Soul Brothers of Kung
Fu
Director: Hua Shan
Year: 1977
Rating: 7.0
Aka - Last
Strike (HK title)
Aka - Tiger Strikes Again
Dubbed - widescreen
Soul Brothers of Kung Fu was clearly titled
for the 42nd street crowd but not completely made up as it stars Carl Scott
in it. Scott was a very young black man - one source has his birth year as
1961 making him sixteen or seventeen when he appears in this. Fighting against
Ku Feng in one scene! How that hell did that happen? From what little I can
find out about him on the Internet, he studied martial arts since he was
a young boy and when the film Bruce Lee, the Man, the Myth was made in 1976
some of it was shot in San Francisco and Scott was chosen to be one of Bruce
Lee's students. Lee was played by Ho Tsung-tao, better known to many as Bruce
Li. He made a bunch of Bruce Lee exploitation films and when he made this
(which really didn't strike me as one of those), he invited Scott to come
to Hong Kong. Having a black martial artist in a Hong Kong film was still
unusual even after Enter the Dragon. He is terrific in this and very much
looks his age. He was only to make two more films - both in Hong Kong - Sun
Dragon (1979) and Kung Fu Executioners (1981) - and both with Billy Chong.

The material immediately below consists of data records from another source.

DFT results

LiRuSb₂O₆ (R3) (on the lattice of LiRuBi2O6) was studied in PBEsol+DMFT, where its long-time d-shell moment in the paramagnet (maximum over sites) equals 0.573 μ_B, its maximum instantaneous local moment of a d shell equals 1.570 μ_B and its mass enhancement m*/m equals 1.470.
Within PBEsol, FrAgCu₂TeSe (Cm) (1 + 1 superlattice) is found to have an average high-frequency dielectric constant of 5.863 and a static refractive index n(0) averaged over directions of 2.421.
In₂GaAsPSb (Cm) (+3.38% shear strain between [100] and [010]) was studied in SOGGA (remark: without LO-TO splitting), where its maximum zone-center phonon frequency (no LO-TO splitting) equals 341 cm-1.
Ti3TaIn2 (P-3m1) was studied in r2SCAN, where its N(E) within ~0.2 eV of E_F equals 0.707 states/eV per atom, its direction-averaged ω_p equals 2.727 eV, its intraband plasma energy for polarisation parallel to the basal plane equals 2.847 eV, its ħω_p,c equals 2.469 eV, its ρ_0λ averaged over transport directions equals 18.72 10⁻¹⁶ Ω m² and its resistivity–mean free path product in the basal plane equals 17.14 10⁻¹⁶ Ω m².
LiLuTe2 (P3m1) was studied in PET-OMat-S (machine-learned potential), where its G_Hill equals 8.86 GPa, its polycrystalline Young's modulus (Hill) equals 24.19 GPa, its elastic tensor component C11 equals 59.11 GPa, its elastic tensor component C12 equals 18.04 GPa, its elastic tensor component C13 equals 17.00 GPa and its elastic tensor component C33 equals 47.41 GPa.
ZrPd₆In (P4/mmm) was studied in r2SCAN, where its N(E) within ~0.2 eV of E_F equals 0.257 states/eV per atom.
Within LDA, Co₂N (Pnnm) is found to have a lowest optical phonon frequency at Γ (imaginary shown as negative) of 117.0 cm-1.
Ti₂Ru₃RhAl₂ (P4/mmm) was studied in PET-OMAD-S (machine-learned potential), where its enthalpy of formation equals -0.9 eV per atom.
Hf₂Si (I4/mcm) was studied in AM05, where its N(E) within ~0.2 eV of E_F equals 0.407 states/eV per atom.
RbIO3 (R3m) was studied in LDA, where its enthalpy of formation equals -1.3 eV per atom.
Within PET-OMat-S (machine-learned potential), AgGa₅S₄Se₄ (P4̄2m) is found to have an incompressibility of 30 GPa.
PtNiAl₂ (I4̄m2) was studied in HSE06 (remark: doubtful: it includes the strain energy of another functional's geometry), where its enthalpy of formation equals -0.9 eV per atom.
Ca₃MgAg₂ (P4/mmm) was studied in HISS, where its theoretical energy band gap equals 0.0 eV.
Within vdW-DF-cx, NaLaLiInCl6 (R3) is found to have an enthalpy of formation of -2.0 eV per atom.
Within r2SCAN+D3(BJ)+SOC, K₂Li₂TiTe₄ (C222) is found to have a theoretical minimum direct band gap of 1.217 eV.
Within LDA, In₂GeBi₂ (C2/m) (on the lattice of In2SnBi2) (remark: doubtful) is found to have a N(E) within ~0.2 eV of E_F of 0.382 states/eV per atom.
Within MACE-MPA-0 (machine-learned potential), InAu₂Sb (Pm) (+1.5% uniaxial strain along [010], other dimensions held) (remark: without LO-TO splitting) is found to have a maximum zone-center phonon frequency (no LO-TO splitting) of 122 cm-1.
Within PBEsol, Cs₂TeI₄ (I4/mmm) is found to have a mean atomic volume of 51 Å^3/atom.
Within G0W0+BSE, CaPb2WO6 (C2/m) is found to have an electron–hole binding energy of the lowest direct excitonic state of 0.447 eV, a lowest bright exciton energy of 2.731 eV and a real part of the complex refractive index at 589 nm with excitonic effects of 2.752.
Within SCAN+rVV10, Sb₂O₂S (P2₁/m) is found to have an enthalpy of formation of -1.0 eV per atom.
YSbO₂S (P3m1) was studied in HSE06, where its mean atomic volume equals 17 Å^3/atom.
Within rMS-RPBEl, InGa₂NAs₂ (Imm2) is found to have a mean atomic volume of 21 Å^3/atom.
TaIrRhZn (I4̄m2) was studied in LDA, where its enthalpy of formation equals -0.6 eV per atom.
Within r2SCAN, ordered Sc₀.₂₅Al₀.₇₅N (Amm2) (at 2 GPa) is found to have a theoretical energy band gap of 3.3 eV.
GaTaO₄ (I4₁md) was studied in r2SCAN, where its conduction-band effective mass equals 0.91 m₀.
Within r2SCAN, Be₂CuAlTe₄ (I4̄2m) is found to have a lowest optical phonon frequency at Γ (imaginary shown as negative) of 79.72 cm-1, an average high-frequency dielectric constant of 7.648, a static refractive index n(0) averaged over directions of 2.765 and an optical anisotropy Δn (n_e − n_o) of 0.006.
Within r2SCAN+SOC, Li2SrTiO4 (I-42m) is found to have a conduction-band effective mass of 2.89 m₀.
Within PBEsol, La₃PS₂ (Immm) is found to have an incompressibility of 86 GPa.
Sr₂GeSe₄ (P2₁/m) was studied in vdW-DF2, where its mean atomic volume equals 31 Å^3/atom. In experiments on Sr2GeSe4 (Ama2), the volume is 28.70 Å³/atom (diffraction).
Within PBEsol, Ta6WPt (I4/mmm) is found to have a N(E) within ~0.2 eV of E_F of 0.565 states/eV per atom, a G_Hill of 92.84 GPa, a polycrystalline Young's modulus (Hill) of 246.4 GPa, an elastic tensor component C11 of 377.4 GPa, an elastic tensor component C12 of 160.7 GPa and an elastic tensor component C13 of 188.6 GPa.
Within PBEsol, Hf₂WCu (P4/mmm) is found to have an incompressibility of 155 GPa.
Within PBEsol, BaPtGa (P63/mmc) (on the lattice of SrPtGa) is found to have a N(E) within ~0.2 eV of E_F of 0.601 states/eV per atom, a direction-averaged ω_p of 4.921 eV, an intraband plasma energy for polarisation parallel to the basal plane of 5.170 eV, a ħω_p,c of 4.381 eV, a ρ_0λ averaged over transport directions of 13.04 10⁻¹⁶ Ω m² and a resistivity–mean free path product in the basal plane of 13.00 10⁻¹⁶ Ω m².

After that, I don't know too much other than he became a Grand Master, ran
a martial arts school. He passed away in May 2025.
This is filled with action - old fashioned
kung fu of hard jolts, fingers into your heart and no mercy. Nothing fancy.
No flying. Mainly hitting and somersaulting. A number of the fights are with
a group of people and those are acceptable, but it isn't until Li takes on
Lee Hoi-sang, Peter Chan Lung and some fellow only called Alexander individually
- and of course Ku Feng that the film rises itself above average. They are
all terrific and nicely choreographed by the great Yuen Cheung-yan and Hsu
Hsia. The final thirty minutes is nearly all action and death.
For a refugee, Hong Kong is a tough town.
Three of them survive an arduous journey on the open sea in a small boat
- Bruce Li, Lo Meng and a woman, Susanna Au Yeung Pui-san. Once they make
it to shore, they have to take low wage jobs as waiters or dock workers.
One day at the dock, they see a group of men beating up a young black kid
and jump to his aid. Some good knuckle crunching and after beating the hell
out of them, they take Scott in and Li begins to teach him kung fu. He is
a fast learner. Ku Feng is the main villain and when he hears about this,
he needs to teach them a lesson. Many fights ensue.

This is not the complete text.